The bridge method overcomes these issues by taking a two-step regression approach to the nowcasting problem. In the first step, an autoregressive model is implemented to fill any missing values in the explanatory indicators (z_t) that are present because of publication lags (1). When the dataset is complete, the high-frequency data is aggregated to the same time-period as the low-frequency outcome variable (2), in our case, from monthly to quarterly; if x_t is a quarterly average of z_t, then for all s we have γ_s = 1/3. The second step regresses the low-frequency target (y_t) on the aggregated indicator variables (x_t) alongside an autoregressive process in the target variable (3). 

$$ z_{t} = \delta_{0} + \sum_{s=1}^{p} \delta_{s}z_{t-s}+\eta_{t} \ \ \ (1)
\\
x_{t} = \sum_{s=0}^{2} \gamma_{s}z_{t-s} \ \ \ (2)
\\
y_{t} = \sum_{s=1}^{p} \alpha_{s}y_{t-3s} + \beta_{0} + \beta_{1}x_{t} + \varepsilon_{t} \ \ \ (3) $$

MIDAS model

MIDAS is a method commonly used for nowcasting. MIDAS overcomes the mixed-frequency and ragged-edge problem by generating a single parameter for each high-frequency explanatory indicator, for each low-frequency outcome period, using the most recent indicator data and its lags available in that period. The parameter is generated using a polynomial lag function, which applies weights to the most recent value and its lags (see equation (5)). Once parameters have been generated to overcome dimensionality issues, a non-linear least squares model (4) can be applied to produce estimates for our outcome variable. In this piece of research, we apply an exponential almon lag, as shown in (6), to our data to generate the parameterised data.

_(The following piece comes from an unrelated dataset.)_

et al., 2020, 2021 and 2023; Wakabayashi et al., 2018), each a valence offset from photoemission plus measured gaps, with up to 52% Al, which was rounded to eighths. Its mean error was 0.07 eV in a value and 0.12 eV in a change between two junctions, but nine of the ten come from one laboratory and are uncertain by 0.15 to 0.2 eV, and four are on (100), which isn't offered here since its calculated value depends by up to 0.2 eV on where the alloy's cell is cut. The barrier for holes, on which the type of alignment rests, failed its check, and the face's effect, alloys with In or more Al, other substrates and the gaps are unchecked.", "properties": {"barrier for electrons": {"bar": "met", "least_change_taken_as_resolved": "0.2 eV"}}, "failed": {"barrier for holes": "an error in a change of 0.133 eV, against a bar of 0.06 and 0.125 for predicting no change"}}, "warnings": "An alloy is one small ordered cell, the interfaces are undoped, and the atoms don't vibrate. Whether a layer could be grown, or would relax its strain, separate or take another structure, is untested.", "definitions": "The barrier for electrons is the second layer's conduction edge less the first's, and that for holes is the first's valence edge less the second's. Of the four methods, the last is the result, and the only one that the check against measurements speaks of. The substrate only sets the lattice in the plane. Strain is positive under tension, against a lattice that in an alloy is interpolated linearly between calculated ones.", "barriers_from_the_first_layer_into_the_second_eV": {"r²SCAN": {"electrons": 0.807, "holes": -0.103}, "HSE06": {"electrons": 0.683, "holes": -0.066}, "dielectric-dependent hybrid": {"electrons": 0.851, "holes": 0.263}, "that hybrid with spin–orbit coupling": {"electrons": 0.851, "holes": 0.264}}, "calculated_alignment": "straddling (type I)", "layers": [{"material": "β-Ga₂O₃", "is_an_ordered_model_of_an_alloy": false, "strains_along_the_cell_vectors_in_the_plane_percent": [0.59, 1.6], "principal_strains_in_the_plane_percent": [0.32, 2.24], "strain_along_the_growth_percent": -0.82, "mean_bonds_A": {"Ga–O": 2.008, "Ga–O in tetrahedra": 1.851}, "electronic_permittivity_r2scan": 3.8, "share_of_exact_exchange": 0.263, "orbitals_of_the_edges_r2scan": {"valence": {"O 2p": 0.985, "Ga 4p": 0.006, "Ga 3d": 0.007}, "conduction": {"O 2s": 0.313, "O 2p": 0.009, "Ga 4s": 0.662, "Ga 4p": 0.016}}, "gap_eV": {"r²SCAN": 2.876, "HSE06": 4.019, "dielectric-dependent hybrid": 4.866, "that hybrid with spin–orbit coupling": 4.866}, "structure_before_relaxing_A": {"symbols": ["O", "O", "O", "O", "O", "O", "O", "O", "O", "O", "O", "O", "Ga", "Ga", "Ga", "Ga", "Ga", "Ga", "Ga", "Ga"], "cell": [[5.843, 0.0, 0.0], [-2.785182, 12.134466, 0.0], [0.0, 0.0, 3.015961]], "positions": [[0.183175, 2.002187, 0.0], [2.807772, 2.099263, 0.0], [0.1202, 6.018695, 0.0], [2.937617, 6.115771, 0.0], [0.250045, 10.035203, 0.0], [2.874643, 10.132279, 0.0], [4.330208, 0.048538, 1.50798], [1.642636, 3.96797, 1.50798], [4.267234, 4.065046, 1.50798], [-1.209416, 8.06942, 1.50798], [1.415181, 8.166495, 1.50798], [-1.272391, 12.085928, 1.50798], [3.061336, 4.125718, 0.0], [-0.003518, 8.008747, 0.0], [1.389073, 1.941515, 1.50798], [1.668745, 10.192951, 1.50798], [4.394519, 1.092102, 0.0], [-1.336701, 11.042364, 0.0], [0.05589, 4.975131, 1.50798], [3.001927, 7.159335, 1.50798]]}, "structure_after_relaxing_A": {"symbols": ["O", "O", "O", "O", "O", "O", "O", "O", "O", "O", "O", "O", "Ga", "Ga", "Ga", "Ga", "Ga", "Ga", "Ga", "Ga"], "cell": [[5.843, 0.0, 0.0], [-2.785182, 12.134466, 0.0], [0.0, 0.0, 3.014116]], "positions": [[0.18099, 1.970762, 0.0], [2.820642, 2.111223, -0.0], [0.118287, 6.02848, 0.0], [2.93953, 6.105985, -0.0], [0.237175, 10.023243, 0.0], [2.876828, 10.163704, -0.0], [4.332121, 0.038752, 1.507058], [1.629766, 3.95601, 1.507058], [4.269419, 4.096471, 1.507058], [-1.211602, 8.037995, 1.507058], [1.428051, 8.178456, 1.507058], [-1.274304, 12.095713, 1.507058], [3.043526, 4.144857, 0.0], [0.014292, 7.989609, -0.0], [1.406883, 1.922376, 1.507058], [1.650934, 10.212089, 1.507058], [4.401121, 1.091081, -0.0], [-1.343304, 11.043385, 0.0], [0.049287, 4.976152, 1.507058], [3.00853, 7.158314, 1.507058]]}}, {"material": "β-Al₁.₅In₀.₅O₃", "is_an_ordered_model_of_an_alloy": true, "strains_along_the_cell_vectors_in_the_plane_percent": [1.23, 1.36], "principal_strains_in_the_plane_percent": [1.21, 1.42], "strain_along_the_growth_percent": -0.21, "mean_bonds_A": {"In–O": 2.152, "Al–O": 1.98, "Al–O in tetrahedra": 1.782}, "electronic_permittivity_r2scan": 3.23, "share_of_exact_exchange": 0.31, "orbitals_of_the_edges_r2scan": {"valence": {"O 2p": 0.97, "Al 3p": 0.02}, "conduction": {"O 2s": 0.277, "O 2p": 0.092, "In 5s": 0.329, "In 5p": 0.019, "Al 3s": 0.273, "Al 3p": 0.01}}, "gap_eV": {"r²SCAN": 3.58, "HSE06": 4.637, "dielectric-dependent hybrid": 5.98, "that hybrid with spin–orbit coupling": 5.982}, "structure_before_relaxing_A": {"symbols": ["O", "O", "O", "O", "O", "O", "O", "O", "O", "O", "O", "O", "In", "In", "Al", "Al", "Al", "Al", "Al", "Al"], "cell": [[5.843, 0.0, 0.0], [-2.785182, 12.134466, 0.0], [0.0, 0.0, 3.01134]], "positions": [[0.183175, 2.002187, 0.0], [2.807772, 2.099263, 0.0], [0.1202, 6.018695, 0.0], [2.937617, 6.115771, 0.0], [0.250045, 10.035203, 0.0], [2.874643, 10.132279, 0.0], [4.330208, 0.048538, 1.50567], [1.642636, 3.96797, 1.50567], [4.267234, 4.065046, 1.50567], [-1.209416, 8.06942, 1.50567], [1.415181, 8.166495, 1.50567], [-1.272391, 12.085928, 1.50567], [3.061336, 4.125718, 0.0], [-0.003518, 8.008747, 0.0], [1.389073, 1.941515, 1.50567], [1.668745, 10.192951, 1.50567], [4.394519, 1.092102, 0.0], [-1.336701, 11.042364, 0.0], [0.05589, 4.975131, 1.50567], [3.001927, 7.159335, 1.50567]]}, "structure_after_relaxing_A": {"symbols": ["O", "O", "O", "O", "O", "O", "O", "O", "O", "O", "O", "O", "In", "In", "Al", "Al", "Al", "Al", "Al", "Al"], "cell": [[5.843, 0.0, 0.0], [-2.785182, 12.134466, 0.0], [0.0, 0.0, 3.028688]], "positions": [[0.166171, 1.767781, 0.0], [2.768907, 1.906487, 0.0], [0.164094, 5.817549, -0.0], [2.893723, 6.316916, 0.0], [0.288911, 10.227979, -0.0], [2.891647, 10.366685, -0.0], [4.336284, 0.097784, 1.514344], [1.441329, 3.763729, 1.514344], [4.374392, 4.064036, 1.514344], [-1.316574, 8.07043, 1.514344], [1.616489, 8.370737, 1.514344], [-1.278466, 12.036682, 1.514344], [2.96319, 4.109505, -0.0], [0.094628, 8.02496, 0.0], [1.335106, 1.760518, 1.514344], [1.722712, 10.373948, 1.514344], [4.375099, 1.023128, 0.0], [-1.317282, 11.111338, -0.0], [0.052163, 4.888074, 1.514344], [3.005655, 7.246391, 1.514344]]}}], "superlattice": {"thicknesses_A": {"β-Al₁.₅In₀.₅O₃": 10.6, "β-Ga₂O₃": 10.5}, "atoms_held": [2, 5, 9, 12, 16, 19, 22, 25, 29, 32, 36, 39, 44, 47, 50, 53, 58, 61, 64, 67, 71, 74, 78, 81, 85, 88, 93, 96, 100, 103, 107, 110, 113, 116, 121, 124, 127, 130, 135, 138], "structure_before_relaxing_A": {"symbols": ["O", "O", "O", "O", "O", "O", "O", "O", "O", "O", "O", "O", "O", "O", "O", "O", "O", "O", "O", "O", "O", "O", "O", "O", "O", "O", "O", "O", "O", "O", "O", "O", "O", "O", "O", "O", "O", "O", "O", "O", "O", "O", "In", "In", "In", "In", "In", "In", "In", "Al", "Al", "Al", "Al", "Al", "Al", "Al", "Al", "Al", "Al", "Al", "Al", "Al", "Al", "Al", "Al", "Al", "Al", "Al", "Al", "Al", "O", "O", "O", "O", "O", "O", "O", "O", "O", "O", "O", "O", "O", "O", "O", "O", "O", "O", "O", "O", "O", "O",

$$ y_{t} = \sum_{s=1}^{p} \alpha_{s} y_{t-3s} + \beta_{0} + \beta_{1}x_{t} + \varepsilon_{t} \ \ \ (4)
\\
x_{t} = \sum_{s=0}^{p} \gamma(s, \theta) z_{t-s} \ \ \ (5)
\\
\gamma(s, \theta) = \frac{exp(\theta_{1}s + \theta_{2}s^{2})}{\sum_{j=0}^{p}exp(\theta_{1}j + \theta_{2}j^{2})} \ \ \ (6) $$

For a more detailed overview of both bridge and MIDAS nowcasting methods, see Schumacher’s discussion paper (2014) (PDF, 550KB).

Signature method

Signatures are mathematical objects (iterated integrals) of paths or continuous time series, which capture useful geometric information. It has universal approximation properties; linear regression on signature terms can describe any relationships between the indicators and the target variable, including nonlinear relationships. The path signature has an infinite number of terms, but because they are decreasing rapidly (at a rate faster than exponential) in size, we are theoretically justified to take a truncated form for practical purposes. This truncation typically occurs in “levels”, which is the number of integrals taken to compute the term. Each integral can be taken with respect to any of the indicator variables, so if there are d indicator variables, then there are dⁿ signature terms at level n. We refer to the family of methods using truncated signatures in regression as the “signature method”.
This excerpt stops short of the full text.